Round Ireland in Low Gear by Eric Newby

Round Ireland in Low Gear by Eric Newby

Author:Eric Newby [Eric Newby]
Language: eng
Format: epub, azw3
ISBN: 9780007508204
Publisher: HarperCollins Publishers
Published: 1998-09-21T16:00:00+00:00


The next day dawned, when it did, long after eight o’clock, wet and cold with a very strong wind and snow on the 2000-foot tops of the Caha Mountains. We left the nice, warm haven of the Bay View Guest House with extreme reluctance, and on the way out of Glengarriff we met an Australian dressed like an imitation Irishman in a long black overcoat and a woolly hat with a bobble on it, waiting by the roadside for a bus to Bantry. He told us that he was living in a cabin on the mountainside on property belonging to a friend, and that he passed the days gathering wood in an enclosure of oaks which once formed part of the demesnes of the Lords of Bantry. Given the kind of weather we were having it sounded a rather joyless occupation. He was going back to Australia in February. How we envied him. Then we set off westwards along the south side of the Beara Peninsula on the road to Adrigole, crossing an arcadian, wooded river on the banks of which flourished an assortment of wonderful trees and shrubs, with a view downstream of the ruins of Cromwell’s Bridge, said to have been built for him in an hour. Here, in the surroundings of Glengarriff, the vegetation was extravagantly rich – giant fuchsia up to twenty-five feet high, escallonia, eucalyptus, tree ferns, oak, holly, yew, mountain ash and Chilean myrtle – while clethra arboreus, pink saxifrage, Irish spurge, pale pink English heather and greater butterwort were some of the flora that clamoured for attention in due season.

The sun chose this moment to make an appearance, illuminating the little tree-clad rock islands in the Bay, and the snow-covered mountains behind. Then it began to rain again. What followed was the very steep ascent via Furkeal Bridge, more or less at sea level, to the Avaul Loughs 400 feet up, in a distance of only a mile and a quarter. To the right of the road was a wilderness of bogs which turned orange when the sun came out, and above them huge expanses of dead grass with waterfalls of shiny stones pouring down from the slopes of the Caha Mountains, the highest of which in view was the Sugar Loaf, which gave the impression of being a perfect pyramid and looked as inaccessible as a peak in Tibet.
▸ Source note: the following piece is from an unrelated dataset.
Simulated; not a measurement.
{"material": "amorphous Ge₃₄As₂₈Te₃₈", "nominal_atomic_percent": {"As": 28.0, "Ge": 34.0, "Te": 38.0}, "how_its_cells_were_made": "A learned potential (a NEP) cooled 6 melts of about 100 atoms (starting temperature 1200 K) at 0.7 K/ps, under 0.3 GPa, and another, PET-MAD, annealed them. VASP, in r²SCAN+rVV10 without spin, then relaxed each glass's atoms and volume at 0 K. The melts were cooled under a load, which was chosen to bring six trial glasses near their measured densities. So fast a quench leaves more disorder than a real glass has, and the composition may really crystallise or unmix.", "cell": "Number 3 of 6. One cell's values scatter about the glass's.", "atoms_in_the_cell": {"As": 28, "Ge": 34, "Te": 38}, "structure": {"method": "A learned potential's quench, last relaxed in r²SCAN+rVV10 by our DFT code.", "cubic_cell_side_angstrom": 14.473, "positions_angstrom": {"As": [[0.26, 11.42, 6.5], [8.35, 9.94, 6.1], [14.43, 2.68, 11.64], [10.17, 11.36, 7.07], [14.09, 14.46, 9.37], [9.53, 6.05, 10.13], [8.8, 0.31, 5.33], [10.9, 1.57, 4.77], [9.47, 8.46, 9.49], [4.69, 0.31, 11.51], [9.48, 8.32, 1.85], [13.93, 5.03, 12.22], [11.6, 4.55, 12.92], [9.71, 3.17, 8.18], [1.53, 8.55, 2.19], [8.83, 8.96, 14.03], [2.83, 1.96, 4.65], [6.52, 12.29, 10.87], [10.48, 7.83, 7.36], [12.05, 5.68, 0.55], [11.06, 6.79, 11.95], [12.97, 6.63, 10.35], [0.59, 4.97, 0.25], [11.98, 14.15, 8.17], [10.36, 14.35, 10.05], [10.05, 2.31, 10.45], [0.69, 0.92, 5.27], [11.43, 5.87, 8.52]], "Ge": [[2.58, 1.54, 0.48], [6.88, 7.46, 13.91], [9.92, 4.0, 2.64], [11.56, 1.88, 7.19], [9.7, 13.04, 13.41], [4.87, 7.52, 5.67], [5.48, 10.73, 12.66], [2.11, 9.87, 6.98], [4.27, 2.7, 11.78], [7.36, 1.16, 3.47], [11.78, 9.4, 1.58], [3.05, 8.21, 0.09], [10.72, 13.49, 1.52], [0.14, 12.09, 8.89], [7.99, 1.81, 7.08], [12.33, 3.77, 2.12], [13.75, 3.72, 4.17], [0.7, 1.47, 7.68], [9.68, 5.91, 1.11], [5.43, 10.39, 2.06], [7.64, 1.89, 10.74], [3.63, 11.24, 8.39], [2.83, 5.64, 13.9], [6.07, 11.0, 8.76], [0.15, 8.66, 10.46], [1.52, 6.39, 3.61], [1.69, 13.2, 5.6], [0.47, 2.65, 14.08], [12.14, 9.74, 7.19], [10.82, 11.67, 4.72], [2.15, 3.45, 10.82], [7.43, 9.03, 8.26], [3.25, 0.43, 2.73], [7.99, 5.73, 6.69]], "Te": [[5.4, 7.34, 8.21], [3.63, 11.11, 0.16], [2.91, 2.58, 8.48], [5.66, 13.8, 2.71], [12.65, 10.52, 9.82], [6.94, 0.22, 8.83], [3.55, 9.6, 4.78], [7.3, 11.01, 0.1], [9.99, 4.55, 5.18], [12.87, 1.56, 0.79], [6.12, 3.44, 3.68], [2.66, 14.23, 12.99], [6.06, 3.56, 6.44], [3.14, 5.63, 5.59], [6.57, 11.91, 6.34], [4.45, 3.34, 14.35], [8.96, 1.79, 1.52], [7.15, 7.02, 4.52], [1.01, 7.79, 8.03], [13.55, 6.38, 4.5], [2.14, 11.44, 10.49], [14.08, 8.51, 0.46], [8.04, 5.17, 13.64], [8.89, 11.41, 11.33], [6.96, 0.6, 12.95], [1.65, 3.77, 2.7], [5.25, 7.59, 1.54], [2.62, 5.96, 11.25], [5.51, 8.23, 11.85], [11.85, 11.34, 14.26], [8.96, 11.91, 2.91], [6.13, 4.04, 10.53], [3.75, 13.59, 7.16], [11.79, 14.25, 12.22], [1.92, 12.65, 3.02], [12.28, 13.77, 4.07], [12.5, 9.75, 4.07], [13.53, 3.47, 7.79]]}}, "density": {"method": "The volume that VASP's r²SCAN+rVV10 gave after the learned potential's quench.", "known_error": "It was about 4% under the measured density in 32 chalcogenide glasses and films.", "g_per_cm3": 5.16}, "thermal_conductivity": {"method": "Calculated by the harmonic theory of Allen and Feldman, in r²SCAN+rVV10 without spin, by our plane-wave PAW DFT code. That relaxed the cell's atoms again at its volume, to 0.003 eV/Å, and found its force constants by perturbation theory, at 300 eV and Γ. They were interpolated to 4×4×4 wavevectors, with the long-ranged forces of the Born charges. A mode's diffusivity sums its couplings to the others by the heat flux, and we gave that sum's delta function a Gaussian's standard deviation of 0.38 meV, which is four spacings of the lower half of the modes. The modes have Bose–Einstein statistics, and the structure is frozen at every temperature. Anharmonicity, the long free paths of sound waves, any electrons' heat and a film's interfaces are left out.", "known_error": "It usually reads low, and it failed its check on changes. For about 35 chalcogenide glasses and films at room temperature, it gave a median of about 0.75 of the measured value, and 0.6 to 1.15 for eight in ten. Most bulk selenides read about 0.7, as did Ge₂Sb₂Te₅, the best-measured film, while one laboratory's films and two Te-rich glasses mostly read high. It followed the changes among bulk Ge–Ga–Se glasses, but among like tellurides it did worse than assuming none. Other temperatures are unchecked, and many such glasses soften or crystallise below 600 K.", "at_300_k_w_per_m_k": 0.149, "along_x_y_and_z_at_300_k_w_per_m_k": [0.167, 0.137, 0.143], "by_temperature_w_per_m_k": {"100 K": 0.136, "150 K": 0.143, "200 K": 0.147, "250 K": 0.148, "300 K": 0.149, "400 K": 0.15, "500 K": 0.15, "600 K": 0.15}}, "dielectric_response": {"method": "Perturbation theory in r²SCAN+rVV10 by our DFT code, on one shifted k-point, with the ions' part from the harmonic modes at Γ. One soft mode can dominate that part in a cell.", "known_error": "These weren't checked against measurements, and defect levels in a quenched cell's gap can inflate them. In 99 chalcogenide cells the electronic constant was a median 6% above that of a method in VASP, and the static one 9%. In this cell, the program warned that the k-points may be too few for this response.", "electronic_dielectric_constant": 15.5, "static_dielectric_constant": 23.0, "mean_born_charges_e": {"As": -0.18, "Ge": 1.74, "Te": -1.43}}, "run_times": ["r²SCAN+rVV10 relaxation, perturbation theory with a field and Allen–Feldman sums in our DFT code (100 atoms): 1,081 s on 16 vCPUs (AMD EPYC)."]}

The air was filled with the sounds of innumerable, invisible brooks, but there was not a bird in sight; those with any sense were down near the Equator. The loughs were near a pass from which there was a stupendous view over Bantry Bay, with Cooleragh Harbour immediately below and, across what was now a shimmering expanse of water in which a solitary fishing boat floated motionless, the Whiddy Island oil terminal, the long, black finger of Sheep’s Head Peninsula pointing into the Atlantic, and, far away to the north-east, what were probably the Sheehy Mountains on the Cork-Kerry border, also covered with snow.